Teaching: on the front line

March 12, 2004

What is your experience of teaching? Pat Leon asks teachers how they manage.

Name : Jerry Wellington

Age : 54

Job : Professor in the School of Education, Sheffield University.

Salary : About £42,000

Qualifications : BA in physics and philosophy (Bristol); PGCE (London); MA philosophy of education (London); PhD in education (Sheffield).

Experience : I started teaching in the 1970s in London comprehensives. After doing a higher degree, I was offered a job at Sheffield teaching trainee teachers and postgraduates. I now head our research degrees programmes and teach on our masters and doctoral courses.

Hours spent teaching : About 300 hours a year, but more if you add online tutorials to overseas students, marking and feedback. I supervise students in Hong Kong, Singapore and the Caribbean. I've got more involved in teaching research methods and methodology. Everyone needs some grounding.

Hours on red tape : I try not to think about the hours, it drives me to drink.

Hours on research : Who knows? When you are walking to work or lying in the bath ideas come. Some famous scientists had their best ideas when they were asleep, but I'm not sure if this would count in the research assessment exercise. My main area is still science education.

Bugbear? Language. A Libyan student asked me to write something and when I gave it to him, I said: "Bob's your uncle." He had no idea what I meant.
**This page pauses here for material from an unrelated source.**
First-principles data

DFT-r2SCAN run on orthorhombic Nb6SrO16 (Amm2, No. 38) (remark: has imaginary modes; without LO-TO splitting) finished: highest Γ-point phonon frequency = 872 cm-1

And, again, when I wrote a book that was translated into Korean the translator kept emailing me asking things such as "what are horses for courses?" We say some strange things in English. I wouldn't want to lose them. International students like learning idioms and metaphors, but we must give them space to query our language.

Worst teaching moments? Students, often mature, who launch into long monologues in group discussion with no regard for peers and how much time they are taking up.

Dislikes : People who scatter conversation and assignments with words such as "epistemology", "relativism" and "ontology" without knowing their meaning.

Best? Reading good assignments and listening to students. You often see good new references and hear ideas that are researchable. I call it teaching-led research.

Funniest? Students voting me rear of the year.

Teaching tips : Enjoy teaching and treat it as your learning experience, too. Be polite but blunt. If people come out with an argument or use language that doesn't make sense, tell them, instead of patronisingly saying "yes, very interesting".

Outside interests : Football - I still play - novels and keeping fit.